Here, debouncedOperation has closed over the original function. So if you spy on operations.expensiveOperation, it won’t change what debouncedOperation does.

The fix? Use a closure to defer the reference:

// Better approach
import { debounce } from 'lodash';
import { expensiveOperation } from './operations';

// This preserves the live binding
const debouncedOperation = debounce(() => expensiveOperation(), 300);

export function performOperation() {
  return debouncedOperation();
}

Now, when you spy on operations.expensiveOperation, the debounced version respects the override, because it accesses the function through the live binding.

Tips for Using vi.spyOn

To get the most out of vi.spyOn, follow these best practices:

1. Restore your spies after each test:

afterEach(() => {
  vi.restoreAllMocks(); // Clean up all spies at once
});

This prevents test bleed and ensures each test starts fresh. In most projects, you’ll want to add this to your global test setup file and forget about it.

2. Import modules as namespaces:

import * as userService from './userService';

This gives you a reference to the module object, which you need for vi.spyOn.

3. Keep spy creation close to where it's used:

test('specific test case', () => {
  const spy = vi.spyOn(module, 'method').mockImplementation(() => 'mock value');
  // Test that directly uses this mock
});

This maintains the locality principle and makes tests easier to understand.

When vi.mock Is Appropriate (The Exception)
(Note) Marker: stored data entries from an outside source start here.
1. Al2B4N5As [Amm2]: PET-MAD-S 1.6+D3(BJ) (machine-learned potential) (remark: without LO-TO splitting) ω_max(Γ) 1674 cm⁻¹
2. CuAu-ordered Ga2PAs: DFT-PBE (remark: without LO-TO splitting) ω_max(Γ) 331 cm⁻¹
3. cubic Pb4SeS3 [Pm-3m, #221], -1.2% biaxial strain parallel to (001): PET-OMat-S (machine-learned potential) (remark: without LO-TO splitting) ω_max(Γ) 107 cm⁻¹
4. trigonal Sc3C2Cl [P-3m1, #164]: DFT-PBEsol (remark: without LO-TO splitting) ω_max(Γ) 617 cm⁻¹
5. CoCl2, freestanding sheet, biaxial in-plane strain ε = +1.2%: DFT (LDA) (remark: without LO-TO splitting) ω_max(Γ) 273 cm⁻¹
6. HfZrSe4 [P-4m2]: PET-OMAD-S (machine-learned potential) (remark: without LO-TO splitting) ω_max(Γ) 236 cm⁻¹
7. trigonal HgZnTe2 [P3m1, #156], uniaxial [0001] strain of +1.5%, laterally clamped: Stillinger-Weber (force field) (remark: without LO-TO splitting) ω_max(Γ) 262 cm⁻¹
8. MgLaScO4 [I4mm]: SevenNet-l3i5 (machine-learned potential) (remark: without LO-TO splitting) ω_max(Γ) 791 cm⁻¹
9. monoclinic NbTi2VO8 [Cm, #8]: PET-OMat-S+D3(BJ) (machine-learned potential) (remark: without LO-TO splitting) ω_max(Γ) 850 cm⁻¹
10. CoCu [P-6m2]: DFT-PBEsol (remark: without LO-TO splitting) ω_max(Γ) 277 cm⁻¹
11. D022 TaAl3 [I4/mmm], +2% uniaxial strain along [001], other dimensions held: EAM (force field) (remark: without LO-TO splitting) ω_max(Γ) 273 cm⁻¹
12. tetragonal BaIn2 [P4/nmm, #129], uniaxial strain ∥ [110]: -4.5%: RPBE (remark: without LO-TO splitting) ω_max(Γ) 123 cm⁻¹
13. BiSbSe3 [R3m]: DFT (LDA) (remark: without LO-TO splitting) ω_max(Γ) 199 cm⁻¹
14. 2H β-GaSe: PBE+D3(BJ) (remark: without LO-TO splitting) ω_max(Γ) 310 cm⁻¹ [measured: highest zone-centre phonon 306.4 cm⁻¹ (hexagonal layered (beta), single crystal, Raman scattering)]
15. wurtzite LiCl: vdW-DF-cx (remark: without LO-TO splitting) ω_max(Γ) 357 cm⁻¹ [measured: LiCl (Fm-3m): highest zone-centre phonon 201 cm⁻¹ (film, far-infrared transmission)]
16. tetragonal ZnIn2Te4 [I-4, #82]: DFT-PBEsol (remark: without LO-TO splitting) ω_max(Γ) 184 cm⁻¹ [measured: highest zone-centre phonon 171 cm⁻¹ (far-infrared reflectivity)]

I'll admit it, vi.mock does have its place. Sometimes you genuinely want to turn off a dependency completely, especially when it introduces noise or side effects that aren’t relevant to the behavior under test.

Good candidates include:

• Logging libraries that clutter your test output
• Analytics trackers that fire background events
• Expensive but non-essential computations that slow down your tests (yes, I’m looking at you, popper.js)

For example:

// An appropriate use of vi.mock
vi.mock('./logger');

The key is that these dependencies aren’t what you’re testing. They’re distractions, runtime noise that you want to eliminate so your test stays focused and fast.

Conclusion

vi.mock has its place, but it belongs deep in the back of the toolbox. For most situations, vi.spyOn is the better default. It gives you:

1. Better type safety and compile-time error checking
2. Clearer, more predictable test structure
3. Fine-grained control without wiping out the whole module
4. Freedom from vi.requireActual hacks and global side effects

So the next time you're about to reach for vi.mock, stop and ask:

Am I trying to disable this dependency entirely, or just control its behavior?

If it's the latter, give vi.spyOn a chance. Your future self, and your teammates, will thank you when when it’s time to debug.